Our plots look unprofessional now because we’ve not added proper labels.
Here we add a title and proper axis titles.
starwars |>
filter(mass < 200) |>
ggplot(aes(x = height, y = mass)) +
geom_line(
color = "blue", # define line color
alpha = 0.4, # define line opacity
size = 1.15, # define line thickness
lineend = "round", # define how lines end
linejoin = "round" # define how lines connect
) +
geom_point(
color = "black", # define shape border color
fill = "white", # define shape fill color
alpha = 0.75, # define shape opacity
shape = 23, # define shape type (square, circle, etc.)

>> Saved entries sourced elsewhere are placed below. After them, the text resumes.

Learned estimates of DFT results for materials that may not exist (not calculations):

[ML-DFT (r2SCAN)] Zr5Ge3 on Si(111), with segregated Ga: areal energy density of the interface = 0.53 J/m2
[ML-DFT (r2SCAN)] interface between Pd2Si and CdSe(10-10): areal energy density of the interface = 1.02 J/m2
[ML-DFT (r2SCAN)] interface between Sr5Si3 and AlN(10-10): areal energy density of the interface = 1.60 J/m2
[ML-DFT (r2SCAN)] interface between Fe3Pt and β-Ga2O3(100): areal energy density of the interface = 2.44 J/m2
[ML-DFT (r2SCAN)] Rh2Si on AlGaSb2(110): areal energy density of the interface = 0.48 J/m2
[ML-DFT (r2SCAN)] interface between LaZn5 and AlN(000-1): areal energy density of the interface = 1.59 J/m2
[ML-DFT (r2SCAN)] interface between AuGa and AlGaAs2(110): areal energy density of the interface = 0.75 J/m2
[ML-DFT (r2SCAN)] interface between WN and GaAs(110): areal energy density of the interface = -0.76 J/m2
[ML-DFT (r2SCAN)] V3Si on F-terminated diamond(001): areal energy density of the interface = -1.51 J/m2
[ML-DFT (r2SCAN)] interface between Sc5Si3 and Si(111), with Au segregated at the interface: areal energy density of the interface = 0.39 J/m2
[ML-DFT (r2SCAN)] interface between Co2Si and Si(001), with S segregated at the interface: areal energy density of the interface = 0.70 J/m2
[ML-DFT (r2SCAN)] interface between Zn and Cd2SeTe(110): areal energy density of the interface = 0.46 J/m2
[ML-DFT (r2SCAN)] interface between Au2Bi and Ge(111): areal energy density of the interface = 0.31 J/m2
[ML-DFT (r2SCAN)] interface between HfW2 and diamond(110): areal energy density of the interface = 3.76 J/m2
[ML-DFT (r2SCAN)] interface between La3Sn7 and Si(001), with C segregated at the interface: areal energy density of the interface = 0.78 J/m2
[ML-DFT (r2SCAN)] interface between V3Rh and 4H-SiC(0001): areal energy density of the interface = 1.73 J/m2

Estimates, from a fitted model

For each compound: ML-estimated static dielectric constant; ML-estimated polycrystalline bulk modulus [GPa]; ML-estimated fundamental band gap [electronvolts]; ML-estimated characteristic Debye temperature [K]
As$_{2}$NaNb = 23.1 46.7 0.85 243
Nb$_{2}$O$_{7}$Sn = 31.6 148 3.37 476
KNi$_{0.3}$Mg$_{0.7}$F$_{3}$ = 6.0 75 6.28 529
Ge2SN2 = 8.6 71 3.13 442
Li$_{2}$MgO$_{12}$Si$_{5}$ = 6.1 89 7.85 639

size = 3, # define shape size (how big?)
) +
labs(
title = "Height and Weight of Star Wars Characters",
x = "Height (cm)",
y = "Weight (kg)"
)
If the visuals of these plots don’t satisfy you, we can go further and customize every detail by creating a custom theme
component.
This is out of scope for this class, but I’ll share an example to peek your interest. Feel free to ask me during lab/OH if you’d like to learn more.
An example theme (from one of my STAT 133 projects).
off_white <- "#F7F0EB"
example_theme <- theme(
plot.title = element_text(size = 24),
plot.subtitle = element_text(size = 14, face = "italic"),
axis.title = element_text(size = 14),
axis.text = element_text(size = 10, face = "bold"),
panel.background = element_rect(fill = off_white, color = "black"),
panel.grid = element_line(linetype = 2, size = 0.05, color = "black")
)
# We label these colors for clarity.
red <- "#C24A40"
dark_red <- "#732C26"
starwars |>
filter(mass < 200) |>
ggplot(aes(x = height, y = mass)) +
geom_line(
color = red,
alpha = 0.8,
size = 1.15,
lineend = "round",
linejoin = "round"
) +
geom_point(
color = dark_red,
alpha = 1,
shape = 18,
size = 2.5,
) +
labs(
title = "Height and Weight of Star Wars Characters",
x = "Height (cm)",
y = "Weight (kg)"
) +
example_theme # We add the theme here